Stakeholder Management

In order to do stakeholder management effectively, you need to complete your stakeholder assessment and your mapping. For more detail on stakeholder assessment, please look at our other blogs where we go into that in more detail so you can really understand it. 

So you need to identify who the stakeholders are, the people who have influence or impact on your change project or program, and then you want to map them into an impact and influence grid: the influence stakeholders have on the success of the program and the impact the program has on them.

With each of your stakeholder individuals or groups, you want to plot them on the grid. Each of the quadrants of the grid then tells you what you need to be doing in terms of how you manage that stakeholder individual group from either just keeping them informed and satisfied with what’s going on in the change program right through to really actively engaging them. So, for example, if they’re going to have really strong influence over the success of the program and it’s going to have an impact on them as well and they need to be engaged by it, then you really need to be actively engaging, informing them, keeping them engaged in what’s going on. So your stakeholder assessment map is a really key step when managing stakeholders so you can understand what your response needs to be.

Once you’ve mapped your stakeholders onto a grid, you can then draw out a plan in terms of what you’re going to actually do to manage them on an ongoing basis. For each group of stakeholders or individual, once you’ve understood whether they’ve got a high, medium, or low level of impact and influence, you can then think about and devise your plan for managing them. So, for example, senior stakeholders who are going to have a lot of impact and are going to want to know what’s going on in the program, whether return on investments being made, the value, etc., they’re going to want to be kept informed of what’s going on through regular checkpoints, regular governance, that type of thing versus, say, for example, employees. It might have a big impact on them, so actually, they want communications that make them feel really engaged in terms of how this is going to impact their day-to-day role, but they’re not really interested in the broader aspects of the program, investment, money that’s being spent, etc. Sure, that’s not a relevance for them. So you want to think about the different engagement approach depending on the level of impact and influence, and that’s really then how you draw out your management plan.

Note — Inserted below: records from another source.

{"compound": "SrLaCu4Si4", "space_group": "Cmmm", "method": "PET-OMAD-S (machine-learned potential)", "K0 [GPa]": 96}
First-principles data

[HSE06 on r²SCAN geometries] a-InGaZnO (In:Ga:Zn = 2:1:1), O atom (bonded to 3 In and 1 Ga at 1.87 to 2.36 Å), quenched structure 7, no defects (remark: such values missed their lab check; a learned potential made the glass): ¹⁷O QCC (C_Q) = 3.88 MHz
[r2SCAN meta-GGA] a-InGaZnO₄ cooled at a rate of 3 × 10¹² K/s, O atom (bonded to 2 In and 1 Ga; 3.68 Å from the defect) at an O vacancy holding one H (charge -1; as H on metal; the missing O was bonded to 1 Ga and 3 Zn; nearest metals Zn at 2.0 Å, Ga at 2.0 Å, In at 2.1 Å, Zn at 2.8 Å and Ga at 2.9 Å) (remark: such values missed their lab check; a learned potential made the glass; metals trap two of the electrons, and in HSE06 such forms are almost never as stable as charge +1): ¹⁷O QCC (C_Q) = 2.40 MHz, quadrupolar asymmetry parameter η_Q = 0.18
[LAK on r²SCAN geometries] a-InGaZnO (In:Ga:Zn = 2:1:2), O atom (bonded to 3 In at 2.09 to 2.12 Å), quenched structure 2, no defects (remark: such values missed their lab check; a learned potential made the glass): ¹⁷O QCC (C_Q) = 3.82 MHz
[HSE06 on r²SCAN geometries] a-InGaZnO (In:Ga:Zn = 3:1:1), O atom (bonded to 1 In and 2 Ga; to 2 In and 2 Ga without the defect; 2.66 Å from the defect) at an O vacancy (charge 0; the missing O was bonded to 3 In and 1 Ga; nearest metals In at 2.1 Å, In at 2.1 Å, Ga at 2.2 Å, In at 2.4 Å and In at 2.6 Å) (remark: such values missed their lab check; a learned potential made the glass; it may ionize in a larger cell): ¹⁷O QCC (C_Q) = 4.64 MHz
[HSE06 on r²SCAN geometries] a-InGaZnO (In:Ga:Zn = 10:1:1), O atom (bonded to 2 In and 1 Ga; 3.19 Å from the defect) at an O vacancy (charge 0; the missing O was bonded to 3 In; nearest metals In at 1.4 Å, In at 2.1 Å, In at 2.2 Å, In at 3.2 Å and In at 3.6 Å) (remark: such values missed their lab check; a learned potential made the glass): ¹⁷O QCC (C_Q) = 4.88 MHz
[r2SCAN meta-GGA] amorphous In2O3, O atom (bonded to 3 In; 3.77 Å from the defect) at interstitial H (charge -1; as H on metal; nearest metals In at 1.8 Å, In at 2.3 Å, In at 2.5 Å, In at 2.5 Å and In at 3.2 Å) (remark: such values missed their lab check; a learned potential made the glass; usually not the lowest form at this charge): ¹⁷O QCC (C_Q) = 5.36 MHz, quadrupolar asymmetry parameter η_Q = 0.21
[r2SCAN meta-GGA] amorphous In-Ga-O with In:Ga = 2:1, O atom (bonded to 2 In and 1 Ga; 1.87 Å from the defect) at interstitial H (charge +1; as a hydroxyl; nearest metals In at 2.5 Å, In at 2.6 Å, Ga at 2.6 Å, In at 2.6 Å and In at 2.7 Å) (remark: such values missed their lab check; a learned potential made the glass): ¹⁷O QCC (C_Q) = -3.80 MHz, quadrupolar asymmetry parameter η_Q = 0.78
[r2SCAN meta-GGA] amorphous Ga-Zn oxide (Ga:Zn = 1:5), O atom (bonded to 1 Ga and 2 Zn; 2.94 Å from the defect) at an O vacancy holding one H (charge -1; as H on metal; the missing O was bonded to 4 Zn; nearest metals Zn at 1.8 Å, Zn at 1.8 Å, Zn at 2.2 Å, Zn at 2.7 Å and Zn at 3.3 Å) (remark: such values missed their lab check; a learned potential made the glass; metals trap two of the electrons, and in HSE06 such forms are almost never as stable as charge +1): ¹⁷O QCC (C_Q) = 4.98 MHz, quadrupolar asymmetry parameter η_Q = 0.75
[LAK on r²SCAN geometries] amorphous In-Ga-Zn oxide (In:Ga:Zn = 1:1:2), O atom (bonded to 2 In and 2 Zn; 2.63 Å from the defect) at an O vacancy (charge +2; the missing O was bonded to 3 In and 1 Zn; nearest metals In at 2.1 Å, In at 2.2 Å, Zn at 2.4 Å, In at 2.8 Å and Zn at 3.5 Å) (remark: such values missed their lab check; a learned potential made the glass; includes a lasting rearrangement of the glass): ¹⁷O QCC (C_Q) = -3.08 MHz
[LAK on r²SCAN geometries] a-InGaZnO (In:Ga:Zn = 1:2:1), O atom (bonded to 2 In and 1 Ga; 3.57 Å from the defect) at an O vacancy (charge 0; the missing O was bonded to 3 In; nearest metals In at 1.8 Å, In at 2.0 Å, In at 2.6 Å, Ga at 3.4 Å and Ga at 4.0 Å) (remark: such values missed their lab check; a learned potential made the glass; includes a lasting rearrangement of the glass): ¹⁷O QCC (C_Q) = 4.47 MHz
[r2SCAN meta-GGA] amorphous In-Ga-O with In:Ga = 1:1, O atom (bonded to 1 In and 2 Ga; 3.51 Å from the defect) at an O vacancy (charge 0; the missing O was bonded to 2 In and 1 Ga; nearest metals Ga at 1.7 Å, In at 1.9 Å, In at 2.0 Å, Ga at 3.7 Å and In at 3.7 Å) (remark: such values missed their lab check; a learned potential made the glass; the structure isn't a minimum in HSE06): ¹⁷O QCC (C_Q) = 5.31 MHz, quadrupolar asymmetry parameter η_Q = 0.33
[HSE06 on r²SCAN geometries] amorphous In-Zn oxide (In:Zn = 2:1), O atom (bonded to 2 In and 2 Zn; 3.47 Å from the defect) at interstitial H (charge -1; as a hydroxyl; nearest metals Zn at 2.6 Å, In at 2.7 Å, In at 2.8 Å, Zn at 2.9 Å and In at 3.1 Å) (remark: such values missed their lab check; a learned potential made the glass; it may ionize in a larger cell; metals trap two of the electrons, and in HSE06 such forms are almost never as stable as charge +1): ¹⁷O QCC (C_Q) = 3.28 MHz
[r2SCAN meta-GGA] a-InGaZnO (In:Ga:Zn = 5:1:6), O atom (bonded to 2 In and 2 Zn; to 2 In and 1 Zn without the defect; 3.82 Å from the defect) at an O vacancy holding one H (charge -1; as H on metal; the missing O was bonded to 2 In and 2 Zn; nearest metals In at 1.6 Å, In at 1.9 Å, In at 2.5 Å, Zn at 2.5 Å and Zn at 2.8 Å) (remark: such values missed their lab check; a learned potential made the glass; it may ionize in a larger cell; metals trap two of the electrons, and in HSE06 such forms are almost never as stable as charge +1; includes a lasting rearrangement of the glass): ¹⁷O QCC (C_Q) = 2.18 MHz, quadrupolar asymmetry parameter η_Q = 0.57
[HSE06 on r²SCAN geometries] amorphous In-Zn-O with In:Zn = 1:2, O atom (bonded to 1 In and 3 Zn; 3.28 Å from the defect) at an O vacancy (charge +2; the missing O was bonded to 2 In and 2 Zn; nearest metals In at 2.2 Å, Zn at 2.3 Å, Zn at 2.4 Å, In at 2.6 Å and Zn at 3.4 Å) (remark: such values missed their lab check; a learned potential made the glass; includes a lasting rearrangement of the glass): ¹⁷O QCC (C_Q) = -2.32 MHz
[r2SCAN meta-GGA] amorphous In-Ga-O with In:Ga = 3:1, O atom (bonded to 4 In; 2.78 Å from the defect) at an O vacancy (charge +2; the missing O was bonded to 2 In and 1 Ga; nearest metals In at 2.4 Å, In at 2.5 Å, Ga at 3.0 Å, In at 3.2 Å and Ga at 3.4 Å) (remark: such values missed their lab check; a learned potential made the glass): ¹⁷O QCC (C_Q) = -3.05 MHz, quadrupolar asymmetry parameter η_Q = 0.52
[HSE06 on r²SCAN geometries] glassy Ga₂O₃, O atom (bonded to 3 Ga; 2.81 Å from the defect) at interstitial H (charge -1; as H on metal; nearest metals Ga at 1.5 Å, Ga at 2.9 Å, Ga at 2.9 Å, Ga at 3.0 Å and Ga at 3.0 Å) (remark: such values missed their lab check; a learned potential made the glass; usually not the lowest form at this charge; includes a lasting rearrangement of the glass): ¹⁷O QCC (C_Q) = 6.21 MHz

DFT results

HSE run on AlB2N3 (Imm2) finished: calculated min. direct gap = 4.757 eV
HSE run on OsSrNa2O6 (Fm-3m) finished: calculated min. direct gap = 2.033 eV
CAM-B3LYP run on InGa3P4 (R3m) finished: calculated min. direct gap = 4.448 eV
HSE run on LuLaSi2O7 (C2) finished: calculated min. direct gap = 6.444 eV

crystal & space group & system & functional & remark & result \\
\hline
H$_2$* + F* -> HF* + H* step on the Mo(321) slab & - & - & harmonic transition-state theory on r2SCAN+rVV10//rev-vdW-DF2 & the same calculation in rev-vdW-DF2 missed its lab check on barriers & lg(k$_f$/s⁻¹) at 200 °C, site-normalised, unit coverages -3.1; lg(k$_f$/s⁻¹) at 300 °C, site-normalised, unit coverages -0.3; lg(k$_f$/s⁻¹) at 400 °C, site-normalised, unit coverages 1.6; log10 of the reverse rate constant in s⁻¹ at 300 °C, per site at unit coverages 9.5 \\
Si(110), with one H on each top Si atom & - & etch step (*Si)(*SiH)2SiF + F2(g) → (*Si)(*SiH)SiF2 + *SiHF (F2 breaking the Si-Si chain bond), 1.25 nm² cell & r2SCAN+rVV10 & the molecule's second half may instead land elsewhere or escape & out-of-plane dipole change per cell with the reaction products still adsorbed (relative to the surface before reaction, positive outwards) -0.08 e Å \\
cluster of 2 Co atoms on α-cristobalite SiO$_2$(101) with 4.9 surface F per nm² & - & lowest-energy isomer identified, without surface reaction & r2SCAN+rVV10 & this method missed its lab check; the flat form isn't level; the reference is hcp Co, though this method puts fcc lower & formation energy per atom with respect to bulk metal 3.46 eV \\
bare W(110) slab & - & surface W atom (bonded to 10 W, and to I of the adsorbate; level with the adsorbate-free surface's top heavy atom; one of 4 alike) beside intact adsorbed HfI4, areal coverage of 0.88 per square nanometer & RPBE ΔSCF on r2SCAN+rVV10 geometries & its lab check passed, but had no case like this; partly dissociated, with a bond stretched by over 18% & Fermi-referenced W 4f7/2 XPS binding energy calibrated to a single measured peak 31.18 eV; E$_B$(W 4f7/2) − E$_B$(substrate W 4f7/2) -0.21 eV \\
gas-phase reaction OCHNCO → HCO + NCO & - & - & a collision-limit estimate on CCSD(T)//PBE0-D3(BJ) with Lindemann falloff & not checked against measurements & log₁₀ k$_{ub}$ (s⁻¹), upper bound at T = 300 °C and p(N$_2$) = 100 Pa -18.8 \\
Ru & P6$_3$/mmc & H adatom on the (0001) surface, unreconstructed, with the A step (close-packed, with a square microfacet), on the vicinal (01-19) surface with terraces 10.5 Å wide on average, between A and B steps in turn, one H per 8.1 Å of step, with H at the step, in an hcp hollow, bonded to 2 Ru of the step's foot and 1 Ru of the terrace & GGA-PBEsol & not checked against measurements; on a coarse k-mesh; may be a saddle & energy above the most favorable binding site at the step 0.11 eV \\
InGaZnO$_4$ & P2/m & Hf-for-Ga substitution (HfGa), Ga and Zn ordered in rows, charge +1, atom: O with 1 Ga at 1.90 Å, 2 Zn at 2.04 Å and 1 Hf at 2.18 Å, 2.2 Å from the defect & PBEsol ΔSCF on r2SCAN geometries & such values missed their lab check & O 1s core-level shift relative to the same site in the perfect crystal 0.73 eV; O 1s binding energy minus its site-averaged value in the defect-free lattice 0.82 eV \\
single Cr atom on a freestanding 1L graphene sheet with no defects & - & - & rev-vdW-DF2 on r2SCAN+rVV10 geometries & the same calculation in r2SCAN+rVV10 missed its lab check & binding strength at the deepest site, measured from the isolated atom (positive if bound) 0.41 eV; energy of the transition state for crossing the sheet, with the free atom as zero 6.73 eV \\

Also think about relationship owners: if you’ve got lots of stakeholders that need looking after and a big team, then you might want to kind of man-mark people, particularly if you’re talking about change that’s got a scope across different geographies. Think about where relationships lie within your change team or your program team and how you’re going to potentially man-mark your different stakeholders or groups according to what their needs are, and according to where you sit in the business and who would be most appropriate to manage them.